Frank Kendall issued a memo on the “Better Buying Power 2.0” that re-emphasized the power people have in the acquisition process and seven common-sense ways that acquisition and contracting personnel can achieve greater efficiencies and productivity.
Kendall is building on the original Better Buying Power memo issued three years ago. He stressed that the 2.0 version is a continuous improvement process.
“It’s not about acquisition reform, or transformational change,” he said during a media roundtable at the Pentagon. “It’s really about attacking all the many problems that exist in how we do acquisition and making incremental improvements wherever we can.”
The memo directs personnel to achieve affordable programs, to control costs throughout products’ life cycles, to provide incentives for industrial productivity and innovation, to eliminate unproductive processes and bureaucracy, and to promote effective competition.
The memo also calls on personnel to improve tradecraft in the acquisition of services and to improve the professionalism of the total acquisition workforce.
“There is a flavor that runs through 2.0 of, ‘Here are the tools you need, and here is the way you should be thinking about the problems that you have to solve. But you have to solve them,’” Kendall said.

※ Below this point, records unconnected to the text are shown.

Relaxed structures from a DFT study of W substituting for Al at the (112)[1-10] symmetric tilt grain boundary in θ-CuAl2

They can include metastable forms and reference structures, such as a clean host or a free molecule. Learned potentials proposed many of the starting structures, and made any amorphous part.

A periodic cell (Al91Cu46W), relaxed in r2SCAN with the first 26 atoms held:
138
Lattice="8.4873 4.8752 0 0 9.7504 0 0 0 24.1337" pbc="T T T"
Cu 2.206 10.492 0.028
Al 5.259 6.214 0.235
Cu 5.397 8.657 0.212
Al 5.373 11.349 0.301
Al 1.018 3.475 0.866
Al 1.043 8.431 1.056
Cu 7.33 7.245 1.544
Cu 3.241 7.186 1.645
Cu 7.439 12.091 1.563
Cu 3.236 2.311 1.651
Al 3.938 4.649 1.85
Al 6.684 4.675 1.794
Al 3.839 9.618 1.832
Al 6.823 9.653 1.849
Cu 1.075 7.252 22.241
Cu 5.279 7.357 22.188
Al 4.603 9.841 22.171
Cu 5.276 12.266 22.185
Cu 1.073 2.346 22.286
Al 7.438 8.477 22.813
Al 7.352 13.242 23.09
Al 3.236 3.047 23.456
Al 3.141 7.976 23.458
Al 8.261 5.855 23.911
Al 8.46 10.733 23.936
Cu 2.489 5.522 24.067
Al 1.079 1.11 2.409
Al 1.127 5.888 2.399
Al 5.32 7.283 3.098
Al 5.34 12.118 3.081
Cu 7.447 6.028 3.749
Al 2.418 3.526 3.834
Cu 3.225 5.991 3.821
Al 2.434 8.395 3.828
Al 8.242 8.415 3.793
Cu 3.21 10.887 3.84
Cu 7.482 10.919 3.805
Al 8.249 13.319 3.778
Al 5.346 4.72 4.47
Al 5.333 9.607 4.474
Al 1.081 1.212 5.233
Al 1.11 6.077 5.234
Al 3.977 2.354 5.923
Cu 3.22 4.783 5.912
Cu 7.467 4.828 5.865
Al 3.986 7.23 5.905
Al 6.704 7.257 5.865
Cu 3.206 9.669 5.908
Cu 7.455 9.703 5.875
Al 6.689 12.146 5.882
Al 1.093 8.421 6.544
Al 1.087 3.561 6.562
Al 5.336 4.868 7.294
Al 5.33 9.754 7.309
Al 8.275 11 7.927
Cu 3.194 3.597 8.018
Al 2.444 6.043 7.997
Al 8.267 6.11 7.958
Cu 3.218 8.448 7.999
Cu 7.461 8.512 7.951
Al 2.44 10.92 8.009
Cu 7.465 13.365 7.965
Al 5.327 7.204 8.619
Al 5.318 12.109 8.642
Al 1.097 8.639 9.343
Al 1.068 3.724 9.402
Al 6.717 4.943 9.862
Al 6.798 9.901 9.893
Al 3.981 9.688 9.983
Cu 3.187 2.334 10.147
Al 3.814 4.778 10.114
Cu 3.151 7.232 10.143
Cu 7.382 7.332 10.103
Cu 7.394 12.285 10.215
Al 0.972 6.103 10.904
Al 1.079 1.406 11.116
Al 5.237 11.608 11.424
Al 5.376 6.561 11.451
Cu 5.757 9.019 11.829
Al 0.208 8.696 11.9
Al 8.276 8.698 11.902
Cu 6.319 4.135 12.151
Cu 3.094 5.957 12.305
Al 3.272 8.404 12.314
Al 3.03 3.317 12.38
W 7.437 11.106 12.849
Al 7.417 6.14 13.333
Cu 1.01 2.528 13.634
Cu 1.289 7.463 13.645
Al 1.345 5.016 13.684
Cu 5.269 7.454 13.746
Cu 5.133 12.395 13.734
Al 4.702 10.003 13.84
Al 4.641 5.046 13.92
Al 1.87 9.996 13.855
Al 7.327 8.887 14.431
Al 7.422 13.349 14.444
Al 3.115 2.516 15.159
Al 3.206 7.347 15.203
Al 0.266 1.337 15.845
Cu 1.022 3.767 15.813
Al 0.278 6.257 15.767
Cu 1.073 8.643 15.821
Al 6.077 11.149 15.832
Cu 5.269 3.767 15.916
Al 6.055 6.251 15.92
Cu 5.268 8.668 15.886
Al 3.145 5.028 16.548
Al 3.162 9.929 16.54
Al 7.395 8.573 17.249
Al 7.411 13.449 17.254
Al 1.782 2.509 17.905
Cu 1.016 4.952 17.907
Al 1.791 7.383 17.921
Cu 1.026 9.816 17.921
Cu 5.273 4.957 17.984
Al 4.507 7.408 17.957
Cu 5.278 9.856 17.97
Al 4.486 12.279 17.971
Al 7.394 6.226 18.578
Al 7.396 11.099 18.575
Al 3.142 4.863 19.369
Al 3.143 9.743 19.362
Cu 1.011 1.26 20.006
Al 0.205 3.64 19.972
Cu 1.013 6.132 19.997
Cu 5.271 6.169 20.05
Al 0.221 8.517 19.985
Al 6.044 3.695 20.054
Al 6.037 8.583 20.064
Cu 5.267 11.028 20.064
Al 3.134 2.517 20.688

The memo tells acquisition personnel first to think — to apply their education, training and experience to the process. It also talks about good decision making and the need to streamline the decision-making process.
“People, to me, are central to this [process],” Kendall said. “I’ve also made it a point that it will take cultural change to do a better job.”
It sounds like an oxymoron, but money has value, Kendall said. And while the Defense Department always has tried to be a good financial steward, the incentives often seem to work against that.
“Obligation rates as a key example of that — where we effectively punish people for not spending their money,” he said. “That’s not how you negotiate a good contract.”
If acquisition professionals can return money to the department or buy additional product for their service or program, that should be rewarded, Kendall added.
“People shouldn’t just take the budget as a given and take it as their job to spend that budget,” the undersecretary said. “Their job is to get as much value as they possibly can — one way is to get more content for that money, and another is to not spend as much.”
Kendall said he believes contracting personnel are embracing that idea and that it’s becoming institutionalized throughout DOD.
Leadership is part of the whole process, and Better Buying Power 2.0 emphasizes the need for people to lead, he said.
“We have a lot of very good people, but I think we can improve,” he added. “We need to build our professionalism.”
The importance of DOD getting its money’s worth is especially important now that money is tight and sequestration has hit, Kendall said.
“Even though the workforce is out there trying to come to grips with sequestration, we also have to improve how we do our business in general,” he said. “This is not going to go away, no matter what the fiscal situation is.”